Peter Senge is a Senior Lecturer at the Massachusetts Institute of Technology. He is also Founding Chair of the Society for Organizational Learning (SoL), a global community of corporations, researchers, and consultants committed to increase our capacity to collectively realize our highest aspirations and productively resolve our differences” through the mutual development of people and institutions. The Journal of Business Strategy named him a Strategist of the Century,” one of twenty-four men and women who have had the greatest impact on the way we conduct business today” (September/October 1999). His special interest is on decentralizing the role of leadership in organizations so as to enhance the capacity of all people to work productively toward common goals. Senge's work places human values at the cornerstone of the workplace, proposing that vision, purpose, reflectiveness, and systems thinking are essential for organizations to realize their potentials.

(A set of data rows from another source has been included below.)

Computed values

| Formula | Case | Functional | Remark | Theoretical doping-induced band gap change between the host-like band edges [eV] |
|---|---|---|---|---|
| Te-doped GaAs (F-43m, 3.4×10²⁰ cm⁻³, 1.56% of As sites substituted) | without spin-orbit coupling, periodic arrangement of neutral dopant atoms, undoped bulk r2SCAN cell dimensions | LAK on r²SCAN geometries | the same calculation in HSE06 missed its lab check | 0.007 |
| Sn-doped SiGe (F-43m, 2.2×10²⁰ cm⁻³, 0.926% of Ge sites substituted) | chemically ordered alloy, periodic neutral impurities, r2SCAN lattice of the undoped host, spin-orbit coupling neglected | TASK on r²SCAN geometries | the same calculation in HSE06 missed its lab check | -0.007 |
| silicon (space group Fd-3m) substitutionally doped with aluminum to 2.3×10²⁰ atoms/cm³ (0.463 atomic percent) | without spin-orbit coupling, periodic arrangement of neutral dopant atoms, undoped bulk r2SCAN cell dimensions | LAK on r²SCAN geometries | the same calculation in HSE06 missed its lab check | -0.039 |
| R3m-phase InGaZnO4 doped on the In site at Zr/(Zr + In) = 11.1 at.% (1.4×10²¹ Zr atoms/cm³) | crystal with separate Ga and Zn layers, neutral dopants in a periodic supercell, undoped r2SCAN lattice parameters, without SOC | LAK on r²SCAN geometries | the same calculation in HSE06 missed its lab check | 0.085 |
DFT results

Ti3InC (#63) / r²SCAN / E_f -0.61 eV/atom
Simulation summary

formula; space group; case; expt.; method; V/N [Å³ per atom]
FePt2Ni; C2/m; -; -; DFT (r2SCAN); 13.5
ordered Y2Sc0.5In0.5N3; Pm; -; -; DFT-PBEsol; 13.6
Y3AsS2; P-3m1; -; -; DFT (LDA); 21.0
Ti4GaN2S; P-6m2; -; -; r²SCAN+rVV10; 12.5
La2SeSHF; P3m1; 1 + 1 superlattice; -; SCAN; 19.6
Ca2N2F; C2/c; +1% biaxial strain in the (001) plane; -; DFT (r2SCAN); 15.0
TiO2; P21/c; -; TiO2 (P42/mnm): volume 10.41 Å³/atom (diffraction); PET-OMat-S+D3(BJ) (machine-learned potential); 24.6
Ba2SrLa4O9; R3; -; -; DFT-PBEsol; 18.8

First-principles data

formula, space group, functional, result
Pt3CaGe, P4mm, DFT (r2SCAN), electric field gradient Vzz at Ca 1.89 ×10²¹ V/m²; EFG asymmetry parameter η at the Ca site 0.00; magnitude of CQ(Ca) 1.86 MHz; maximum calcium nuclear quadrupole resonance (NQR) frequency 0.399 MHz; electric field gradient Vzz at Ge -8.26 ×10²¹ V/m²; EFG asymmetry parameter η at the Ge site 0.00
ordered Hf0.25Ti0.75Zn2, P3m1, DFT (r2SCAN), net magnetization 0.34 T; P(EF) -2 %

Zr2Si on Si(110), with segregated Se was studied in r²SCAN, where its interface energy equals 0.47 J m⁻². Pd3Pb on GaN(10-10) was studied in r²SCAN, where its interface energy equals 1.81 J m⁻².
DFT results

Pb2B2O5 (#14) / r2SCAN / r2SCAN electronic dielectric constant 4.12
Hg2SiTe4 (#82) / r2SCAN / r2SCAN electronic dielectric constant 11.37
Pb2Ti3O8 (Cm) / r2SCAN / r2SCAN electronic dielectric constant 6.36
Ba3Ge2P4 (#14) / r2SCAN / r2SCAN electronic dielectric constant 9.29
BaBS3 (Pnnm) / r2SCAN / r2SCAN electronic dielectric constant 3.96
dibismuth tetroxide (BiO2) (#15) / r2SCAN / r2SCAN electronic dielectric constant 6.08
ZnCaTeS (#160) / r2SCAN / r2SCAN electronic dielectric constant 5.29
stannite-type InZn2CuSe4 / r2SCAN / r2SCAN electronic dielectric constant 8.10
chalcopyrite silver aluminum disulfide / r2SCAN / r2SCAN electronic dielectric constant 5.29
scheelite-type calcium molybdenum oxide (#88) / r2SCAN / r2SCAN electronic dielectric constant 3.75
Lu2CaO4 (#63) / r2SCAN / r2SCAN electronic dielectric constant 3.94
AlHg2CuS4 (#82) / r2SCAN / r2SCAN electronic dielectric constant 8.31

PBEsol gives Sc4Ge2N (space group I4/mmm, #139) an energy of formation of -1.2 eV per atom.

rMS-RPBEl predicts that MnAu4CuGa2 (space group P4/mmm) (remark: not the ground state; doubtful: it includes the strain energy of another functional's geometry) has an energy of formation of -0.2 eV per atom.

HSE06+D3(BJ) gives Mo2W2S5Te3 (space group P3m1, #156) (remark: doubtful: it includes the strain energy of another functional's geometry) an energy of formation of -0.7 eV per atom.

r²SCAN+D3(BJ) predicts that Bi2Mg3S2Cl8 (space group C2/m, #12) has an energy of formation of -1.4 eV per atom.

LDA gives ZnPd2RuSc4 (space group R-3m, #166) (remark: doubtful: it includes the strain energy of another functional's geometry) an energy of formation of -0.7 eV per atom.

r2SCAN gives Cr4CN (space group I-4m2, #119) (remark: doubtful: a missing or small moment may come from starting with too little spin, or none) an energy of formation of 0.0 eV per atom.

PBEsol gives CsLaSeTe (space group R3m, #160) an energy of formation of -1.6 eV per atom.

HSE06 predicts that Sn4Zn2Ba3 (space group C2/m, #12) has an energy of formation of -0.6 eV per atom.

r2SCAN predicts that Ti2SnCaO6 (space group P4mm, #99) has an energy of formation of -2.9 eV per atom.

r²SCAN+D3(BJ) predicts that PN2F5 (space group P1, #1) has an energy of formation of -2.1 eV per atom.

HSE06 predicts that WV4C4O (space group R-3m, #166) has an energy of formation of -0.6 eV per atom.

Measurements on As2S3 (P21/c) find a formation enthalpy of -91.61 kJ/mol (298 K, fluorine bomb calorimetry). rev-vdW-DF2 predicts that As2S3 (space group Pnma, #62) has an energy of formation of -0.2 eV per atom.

PET-OMat-S (machine-learned potential) gives GaFeNi2N (space group P4/mmm, #123) an energy of formation of -0.2 eV per atom.

PET-MAD-S 1.6 (machine-learned potential) predicts that Rb3K3H4Br2 (space group C2, #5) has an energy of formation of -0.8 eV per atom.

PET-OMAD-S (machine-learned potential) gives W13Ta3 (space group Amm2, #38) an energy of formation of 0.0 eV per atom.

r2SCAN gives MoTi2C2 (space group P-6m2, #187) an energy of formation of -0.6 eV per atom.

Computed values

Compound	Space group	Case	Method	Remark	Result
cesium tetrabromomanganate(II) (Cs2MnBr4)	I4/mmm	on the lattice of Cs2MnCl4	HSE06	-	net magnetic moment 0.71 μB/atom
cesium hexafluororhenate(IV) (Cs2ReF6)	P-3m1	+0.75% biaxial strain in the (0001) plane	PBEsol	-	volume 18.8 Å³/atom
SnNi6Cr	P4/mmm	+2% uniaxial strain along [001], other dimensions held	PET-OMat-S (machine-learned potential)	-	energy relative to the unstrained cell 3.548 meV/atom; uniaxial stress, positive in tension 4.680 GPa
AlScGe	Cmcm	-	HSE06	doubtful: it includes the strain energy of another functional's geometry	formation energy -0.66 eV/atom
Hf2CoCu3Al2	P3m1	+1.6% uniaxial strain along [11-20]	optB88-vdW	-	density of states within about 0.2 eV of the Fermi level 0.546 states/eV per atom
GaAlSe2	P-6m2	-	LDA	-	lowest optical phonon at the zone centre (negative if imaginary) 21.30 cm⁻¹
Cs3Bi	P63/mmc	on the lattice of Fr3Bi	r²SCAN	-	mean distance to the nearest neighbour 4.013 Å; mean distance from the Cs site to its first shell of neighbours 4.362 Å
Fe5Pt	C2/m	spins ferromagnetic	EV93	-	density of states within about 0.2 eV of the Fermi level 0.601 states/eV per atom; spin polarisation near the Fermi level -52.59 %; largest spin moment on one atom 2.745 μB
NbW3Si8	Cmmm	-	r²SCAN	-	volume 13.7 Å³/atom
Al3Zn3Zr2	Pmmm	-0.75% biaxial strain in the (100) plane	GAM	-	density of states within about 0.2 eV of the Fermi level 0.311 states/eV per atom; energy relative to the unstrained cell 1.548 meV/atom; mean in-plane stress, positive in tension -1.730 GPa
C15 CaNi2	Fd-3m	-	optPBE-vdW	-	bulk modulus 91 GPa
Ga2Nb4BC	P312	-	PET-OMAD-S (machine-learned potential)	-	transverse speed of sound in a polycrystal 3.525 km/s; elastic Debye temperature 477.8 K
La1 Nb1 O6 Ti1 (No. 5), N substituting for O (site 2 of 6), on 1 of 24 sublattice sites by HSE06 → lattice constant a 11.22 Å, lattice parameter b 8.817 Å, lattice parameter c 5.261 Å, mean distance between the dopant and its 2 nearest neighbours 2.030 Å, per-atom volume change ΔV/V0 0.341 %
Ba2MgMoO6 (Fm-3m) by HSE06 → lattice constant a 8.075 Å, ρ 6.192 g/cm3, ⟨dNN⟩ 2.124 Å, mean Ba–neighbor distance (12 nearest neighbors) 2.857 Å; vs observed: a = 8.084 Å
First-principles data

stishovite (silica) (P4₂/mnm) was studied in r2SCAN+D3(BJ) (remark: doubtful: it includes the strain energy of another functional's geometry), where its energy relative to the P3221 structure equals 91.51 meV/atom. Within PBE, Se (Pm-3m) (remark: doubtful: it includes the strain energy of another functional's geometry) is found to have an energy relative to the P3221 structure of 148.5 meV/atom. Within SCAN, rutile germanium dioxide (P4₂/mnm) (remark: doubtful: it includes the strain energy of another functional's geometry) is found to have an energy relative to the P3221 structure of -94.63 meV/atom.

First-principles data

We ran B3LYP-D4/C-PCM with no outer waters on [RuF(OH)4(H2O)]⁻ in aqueous solution (spin-1 octahedral complex) and found that its Ru–F bond length is 1.974 Å, its shortest Ru–O(hydroxo) bond distance is 1.936 Å, its largest Ru–O(hydroxido) bond distance is 1.990 Å and its Ru–O distance to the aqua ligand is 2.163 Å.
When aqueous [RuF(OH)(H2O)4]⁺ (octahedral, doublet) is calculated with B3LYP-D4/C-PCM with no outer waters, the Ru–F bond length is 1.957 Å, the ruthenium–hydroxide bond length is 1.926 Å, the distance from Ru to the nearest coordinated water oxygen is 2.100 Å and the maximum Ru–O distance to coordinated water is 2.142 Å.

Senge is the author of several books, including the widely acclaimed, The Fifth Discipline: The Art and Practice of the Learning Organization (1990). This book, which provides the knowledge for organizations to transform rigid hierarchies into more fluid and responsive systems, is widely credited with creating a revolution in the business world. Since its publication, more than a million copies have been sold, and in 1997, Harvard Business Review identified it as one of the seminal management books of the past 75 years. His most recent book, Presence: Human Purpose and the Field of the Future (SoL 2004), co-authored with C. Otto Scharmer, Joseph Jaworski and Betty Sue Flowers, documents the authors' development of a new theory about change and learning. Their journey of discovery articulates a new way of seeing the world and of understanding our part in creating it—as it is and as it might be.
Senge has lectured extensively throughout the world, translating the abstract ideas of systems theory into tools to create economic and organizational change. He has worked with leaders in business, education, healthcare and government. He lives with his wife and children in eastern Massachusetts.